Re: Use pg_rewind when target timeline was switched

From: Alexander Korotkov <a(dot)korotkov(at)postgrespro(dot)ru>
To: Michael Paquier <michael(dot)paquier(at)gmail(dot)com>
Cc: pgsql-hackers <pgsql-hackers(at)postgresql(dot)org>
Subject: Re: Use pg_rewind when target timeline was switched
Date: 2015-09-09 10:13:11
Message-ID: CAPpHfdtLQXKVudoe3EkyL5E0adb1TUVqayz5ba+J8JNNBU7EiA@mail.gmail.com
Views: Raw Message | Whole Thread | Download mbox | Resend email
Thread:
Lists: pgsql-hackers

On Wed, Sep 9, 2015 at 9:01 AM, Michael Paquier <michael(dot)paquier(at)gmail(dot)com>
wrote:

>
>
> On Wed, Sep 9, 2015 at 3:27 AM, Alexander Korotkov
> <a(dot)korotkov(at)postgrespro(dot)ru> wrote:
>
>> On Tue, Sep 8, 2015 at 10:28 AM, Michael Paquier
>> <michael(dot)paquier(at)gmail(dot)com>wrote:
>>
>>> I am planning to do as well a detailed code review rather soon.
>>>
>>
>> Good, thanks.
>>
>
> When testing a bit more complex structures, it occurred to me that we may
> want as well to use as a source node a standby.

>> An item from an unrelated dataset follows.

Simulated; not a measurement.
{"formula": "V2O5", "space_group": "Cmcm", "property": "point defect", "of": {"defect": "Si on V's site"}, "method": {"name": "r²SCAN+rVV10 supercell at one k-point, searched from several starting structures in PBEsol, corrected for its size, and set against HSE06's band edges", "program": "VASP 6.6.1, with our DFT code for the band edges and the permittivity, and pydefect 0.10.1 for the correction", "known_error": "Twenty-four acceptors' levels were 0.26 eV from measured ones on average, and mostly too deep; formation energies were 0.5 eV off for Schottky and Frenkel pairs, nearly all in halides, and a like calculation of neutral oxygen vacancies was 0.8 eV off."}, "notes": ["Charges from +3 to −1 were calculated, in a supercell of 70 atoms whose images lie 9.7 Å apart. There, at one mean-value k-point, away from Γ, VASP relaxed 16 defect structures with PBEsol, and then, with r²SCAN+rVV10, the best at each charge that the defect held. A relaxation stops, often at its first step in the second functional, once it is predicted to gain under 4 meV more in the first or 8 meV in the second, and that gain is counted. One that runs out of steps may have up to 50 meV left. The size correction (after Kumagai and Oba) uses a static permittivity of 3.4 to 17.3 by axis.", "This Si has no valence electron left to give once the defect's charge is −1, so at +1 the further holes are on the host's atoms. Only the nearest neighbours are listed, so longer bonds may be left out.", "The remaining notes are on the crystal's structure and ground state.", "In our tests on thirteen oxides of pentavalent V, the gap in r²SCAN was from 13% narrower than the measured one to 30% wider, and more often wider."], "caution": "Some of these results are doubtful; see the notes after them.", "structure": {"cell": {"a": 3.529, "b": 9.737, "c": 11.371}, "sites": [["V", "8f", 0, 0.2031, 0.1047], ["O", "4c", 0, 0.2706, 0.25], ["O", "8f", 0, 0.0433, 0.1197], ["O", "8f", 0, 0.2506, 0.5682]], "relaxed_in": "r²SCAN+rVV10", "starting_structure": "a calculated one from the Alexandria database"}, "values": {"stable_charges": null, "transition_levels": null}, "ground_state": {"method": "r²SCAN+rVV10", "program": "our DFT code", "energy_above_hull_meV_per_atom": 58, "magnetic_order": "none"}, "notes_on_the_results": {"notes": ["The band edges are HSE06's, by our DFT code, 3.7 eV apart. Aligned by the mean electrostatic potential, HSE06's valence-band top lies 0.62 eV below r²SCAN+rVV10's, and its conduction-band bottom 0.63 eV above r²SCAN+rVV10's, whose gap is 2.46 eV with the supercell's settings. Unless it is said below, a deep level stays put while those edges move, so its depth changes by that edge's shift.", "The defect's levels aren't settled, since at a charge of +3 and +2 the whole cell rearranged. Started from the same rearrangement, the perfect supercell gains nothing that matters in PBEsol, so the rearrangement is the defect's own, and reaches too far for this cell.", "The study goes on without counting those runs of the defect, so none of the numbers below is settled. That leaves no calculated state at a charge of +3 and +2, though one there may be stable. It may lie far lower, so any formation energy below may be far too high, and any charge beyond those that were calculated is a guess. As the Fermi level rises through the gap, the defect's charge goes from +1 to −1. (+1/−1) lies 2.04 eV above the valence-band top and 1.66 eV below the conduction-band bottom. It takes more than one electron at once (negative U), and there the charge 0 lies 0.42 eV higher. A missing state could only deepen the acceptor level.", "At a charge of −1, it has 5 O at 1.65 to 1.78 Å, where V had 4 O at 1.57 to 1.87 Å, and lies 0.4 Å off the site, and one V atom has moved 0.9 Å towards the defect's site. At a charge of +1, it has 5 O at 1.67 to 1.75 Å, where V had 4 O at 1.57 to 1.87 Å, and lies 0.3 Å off the site, and 3 O atoms have moved 0.6 to 0.7 Å off their sites, and two O have formed a bond of 1.46 Å.", "Formation energy, not settled: 2.06 eV with the Fermi level in mid-gap (0.21 eV at the valence-band top and 0.59 eV at the conduction-band bottom), with chemical potentials, counted from the elements at 0 K, of −8.83 eV for Si and −8.16 eV for V, in equilibrium with solid V₃O₇ from the Materials Project and solid SiO₂ from the Materials Project. By these energies the crystal can't form from O₂ at 1000 K and 1 bar (−1.10 eV for O), so the growth that needs the least of that gas is taken, whether or not it is the best.", "At a charge of 0 the defect can capture an electron from the conduction-band bottom, which frees 2.08 eV. Its luminescence isn't settled, since its levels aren't, so these numbers are only for information. The atoms then move, by 2.7 amu^½ Å in mass-weighted distance, and give 1.01 eV to phonons, so the emission peaks at 1.07 eV. Of that relaxation, 0.15 eV is the correction for the cell's size, mostly for the ions' polarisation beyond it. The motion and its forces are only those within the cell. By the forces that set off that motion, the phonons' mean energy is 76 meV, and so the Huang–Rhys factor is 13. That makes the band 0.65 eV wide at half its height in the cold, and 0.69 eV at 300 K. The two states' parabolas cross 0.28 eV up, which is the classical barrier to capture without light. Any error in HSE06's gap passes into these energies. This capture is at the level (0/−1), 1.62 eV above the valence-band top and 2.08 eV below the conduction-band bottom. That isn't among the levels above, since the state at a charge of 0 misses being stable by 0.42 eV where it comes nearest. In that state, with one unpaired electron and 65% of the atoms' spin on two O, it has 5 O at 1.68 to 1.77 Å, where V had 4 O at 1.57 to 1.87 Å, and lies 0.3 Å off the site, and one V atom has moved 1.0 Å towards the defect's site.", "At a charge of +3 and +2 at least one starting structure didn't settle, or rearranged the whole cell, and is left out.", "These further numbers aren't settled. States at a charge of +3 and +2 aren't counted, since the whole cell rearranged. If they are counted, then by r²SCAN+rVV10's own states, at +3, +2, +1, 0 and −1, (+2/+1) lies 1.22 eV above the valence-band top, and the uncounted state at a charge of +3 misses being stable by 0.26 eV.", "The remaining notes are on the crystal's structure and ground state.", "The crystal lies 58 meV per atom above another structure of this formula, one from our own calculations in space group P4/n.", "Another structure of this formula, a measured one (COD 2020756) in space group Pmmn, lies 44 meV per atom below the crystal."]}, "run_times": {"this_property": ["Our DFT code, r²SCAN single point, 2 runs (14 atoms): 4 s (48 k-points) and 14 s (192 k-points) on 4 vCPUs (AMD EPYC).", "Our DFT code, r²SCAN single point with band energies, 4 runs (14 atoms, 48 k-points): from 6 s (bands at 10 k-points) to 15 s (bands at 77 k-points) on 4 vCPUs (AMD EPYC), summing to 40 s.", "Our DFT code, HSE06 single point with band energies (14 atoms, 54 k-points, bands at 5 k-points): 76 s on 16 vCPUs (AMD EPYC).", "Our DFT code, r²SCAN single point with band energies (14 atoms, 96 k-points, bands at 4 k-points): 9 s on 4 vCPUs (AMD EPYC).", "Our DFT code, r²SCAN DFPT Γ-point phonons, permittivity and Born charges with their ground state (14 atoms, 80 k-points, further k-points of its own for the field's response): 30 s on 16 vCPUs (Intel Xeon).", "pydefect, finite-size charge corrections, 20 runs: 2 to 4 s each on 4 vCPUs (AMD EPYC), summing to 58 s.", "Its runs, timed or not, include those on the perfect crystal, and any on an element, but not those behind its hull of competing phases."]}}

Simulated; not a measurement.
{"formula": "BaAl(BO3)F2", "space_group": "P-62c", "property": "point defect", "of": {"defect": "O vacancy"}, "method": {"name": "HSE06 supercell at one k-point, with the atoms held where r²SCAN left them after a search in PBEsol, and corrected for its size", "program": "VASP 6.6.1, with our DFT code for the band gap and the permittivities, and pydefect 0.10.1 for the correction", "known_error": "Seven anion vacancies' levels were 0.5 eV from measured ones on average."}, "notes": ["Charges from +2 to −4 were calculated, in a supercell of 64 atoms whose images lie 9.8 Å apart. There, at one mean-value k-point, away from Γ, VASP relaxed 16 defect structures with PBEsol, and then, with r²SCAN, the best at each charge that the defect held. A relaxation stops, often at its first step in the second functional, once it is predicted to gain under 4 meV more in the first or 8 meV in the second, and that gain is counted. One that runs out of steps may have up to 50 meV left. The size correction (after Kumagai and Oba) uses a static permittivity of 8.7 to 9.3 by axis.", "A charge more negative than −2 would be unusual for this defect, and isn't counted.", "Only the nearest neighbours are listed, so longer bonds may be left out.", "The remaining notes are on the crystal's structure and ground state.", "The gap in r²SCAN is typically 20 to 30% too narrow, by our tests."], "caution": "Some of these results are doubtful; see the notes after them.", "structure": {"cell": {"a": 4.887, "c": 9.372}, "sites": [["Ba", "2a", 0, 0, 0], ["Al", "2c", "1/3", "2/3", 0.25], ["B", "2d", "2/3", "1/3", 0.25], ["O", "6h", 0.3829, 0.0555, 0.25], ["F", "4f", "1/3", "2/3", 0.0538]], "relaxed_in": "r²SCAN", "starting_structure": "a calculated one from the Materials Project"}, "values": {"host_band_gap_eV": 8.3, "stable_charges": [2, 0, -1, -2], "further_charges_may_be_stable": true, "transition_levels": [{"charges": "+2/0", "above_valence_band_eV": 3.94, "below_conduction_band_eV": 4.37}, {"charges": "0/-1", "above_valence_band_eV": 7.58, "below_conduction_band_eV": 0.72}, {"charges": "-1/-2", "above_valence_band_eV": 7.66, "below_conduction_band_eV": 0.64}]}, "ground_state": {"method": "r²SCAN", "program": "our DFT code", "energy_above_hull_meV_per_atom": 0, "magnetic_order": "none"}, "notes_on_the_results": {"notes": ["VASP then ran HSE06 on seven of the defect's structures and on the perfect cell, with the atoms held. Those are the states that were stable in r²SCAN or might become so, and the hybrid hasn't tested any other charge. The valence-band top is the perfect cell's highest level, moved by r²SCAN's step from its k-point to the true top, and the gap of 8.3 eV is HSE06's by our DFT code.", "The study in r²SCAN has these doubts. At a charge of −4, but for the move of the conduction-band bottom to HSE06's, electrons are bound hardly more deeply than in the perfect crystal, if at all, and may lie on the host. So that charge isn't counted. Whether a charge more negative than −2 is stable isn't known, since that turns on an energy that this method can't give. The hybrid ran only on its structures, so a level beside a charge of −4 isn't settled here either.", "As the Fermi level rises through the gap, the defect's charge seems to go from +2 to 0, then −1, then −2, then −4. (+2/0) lies 3.94 eV above the valence-band top and 4.37 eV below the conduction-band bottom. It takes more than one electron at once (negative U), and there the charge +1 lies 0.37 eV higher. (0/−1) lies 7.58 eV above the valence-band top and 0.72 eV below the conduction-band bottom. (−1/−2) lies 7.66 eV above the valence-band top and 0.64 eV below the conduction-band bottom. (−2/−4) isn't settled, and came out 7.84 eV above the valence-band top and 0.46 eV below the conduction-band bottom. It takes more than one electron at once, but there the charge −3 lies 0.06 eV higher, so near that a negative U isn't shown.", "Counting from the valence-band top, the study from r²SCAN's energies, in the same gap, has (+2/0) at 3.90 eV; (0/−1) at 7.51 eV; (−1/−2) at 7.86 eV; (−2/−4) at 7.89 eV. Not all of that study's levels are settled.", "At a charge of +2, its nearest B (at first 1.37 Å away) moves about 0.35 Å outwards. At a charge of 0, its nearest B (at first 1.37 Å away) moves about 0.25 Å inwards. At a charge of −1, with one unpaired electron and 48% of the atoms' spin on one B, its nearest B (at first 1.37 Å away) moves about 0.3 Å inwards. At a charge of −2, one F atom nearby moves 1.1 Å away from the site, and then has 1 B at 1.56 Å. At a charge of −4, one F atom nearby moves 1.1 Å away from the site, and then has 1 B at 1.56 Å, while one other F atom moves 1.1 Å away from the site.", "At a charge of −4 the defect has more electrons than its kind usually holds. The extra electrons may be trapped on the host's atoms beside it, and no run shows whether they would be lower if trapped far away.", "The charge −1 is stable by only 0.04 eV, which is within this method's error, so it may not be stable at all. In the study in r²SCAN, the last electron at a charge of −1 and −2 is bound hardly more deeply, if at all, than one that traps itself in the perfect crystal, which gains 1.10 eV with its self-interaction avoided. So it may belong or pass to the host, and those charges may not be stable. HSE06 often makes so wide a gap too narrow, by a few tenths of an eV or, in the widest, by over 2 eV, so levels may lie further from one edge or both than is given, and one just inside the true gap may be missed."]}, "run_times": {"this_property": ["Our DFT code, r²SCAN single point (16 atoms, 75 k-points): 14 s on 4 vCPUs (Intel Xeon).", "Our DFT code, HSE06 single point with band energies (16 atoms, 32 k-points, bands at 2 k-points): 30 s on 16 vCPUs (Intel Xeon).", "Our DFT code, r²SCAN single point with band energies (16 atoms, 108 k-points, bands at 4 k-points): 19 s on 4 vCPUs (Intel Xeon).", "Our DFT code, r²SCAN DFPT Γ-point phonons, permittivity and Born charges with their ground state (16 atoms, 75 k-points, further k-points of its own for the field's response): 27 s on 16 vCPUs (AMD EPYC).", "pydefect, finite-size charge corrections, 26 runs: 1 to 3 s each on 4 vCPUs, summing to 50 s.", "Its runs, timed or not, include those on the perfect crystal, and the semilocal search for the defect's structures."]}}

For example based on the
> case of my cluster above:
> master (5432)
> / \
> 1 (5433) 2 (5434)
> |
> 3 (5435)
> If I try for example to rebuild the cluster as follows there will be
> failures:
> 1) Rewind with source = 3, target = 2
> 2) Start 3 and 2
> 3) Shutdown 2
> 3) Rewind source = 2, target = 1, failure with:
> source data directory must be shut down cleanly
>
> It seems to me that we should allow a node that has been shutdowned in
> recovery to be used as a source for rewind as well, as follows:
> - if (datadir_source && ControlFile_source.state != DB_SHUTDOWNED)
> + if (datadir_source &&
> + ControlFile_source.state != DB_SHUTDOWNED &&
> + ControlFile_source.state != DB_SHUTDOWNED_IN_RECOVERY)
> pg_fatal("source data directory must be shut down
> cleanly\n");
> At least your patch justifies in my eyes such a change.
>

It's source is not required to be √ in recovery if we specify it by
connection string. This is why I think DB_SHUTDOWNED_IN_RECOVERY is OK when
we specify source by data directory. Included in attached patch.

/*
> + * Find minimum from two xlog pointers assuming invalid pointer is
> greatest
> + * possible pointer.
> + */
> +static XLogRecPtr
> +xlPtrMin(XLogRecPtr a, XLogRecPtr b)
> +{
> + if (XLogRecPtrIsInvalid(a))
> + return b;
> + else if (XLogRecPtrIsInvalid(b))
> + return a;
> + else
> + return Min(a, b);
> +}
> This is true as timeline.h tells so, still I think that it would be better
> to mention that this is this assumption is held in this header file, or
> simply that timeline history entries at the top have their end position set
> as InvalidXLogRecPtr which is a synonym of infinity.
>

Agree. Comment is adjusted.

> The code building the target history file is a duplicate of what is done
> with the source. Perhaps we could refactor that as a single routine in
> pg_rewind.c?
>

Do you mean duplication between rewind_parseTimeLineHistory()
and readTimeLineHistory(). We could put readTimeLineHistory() into common
with some refactoring. This is the subject of separate patch, though.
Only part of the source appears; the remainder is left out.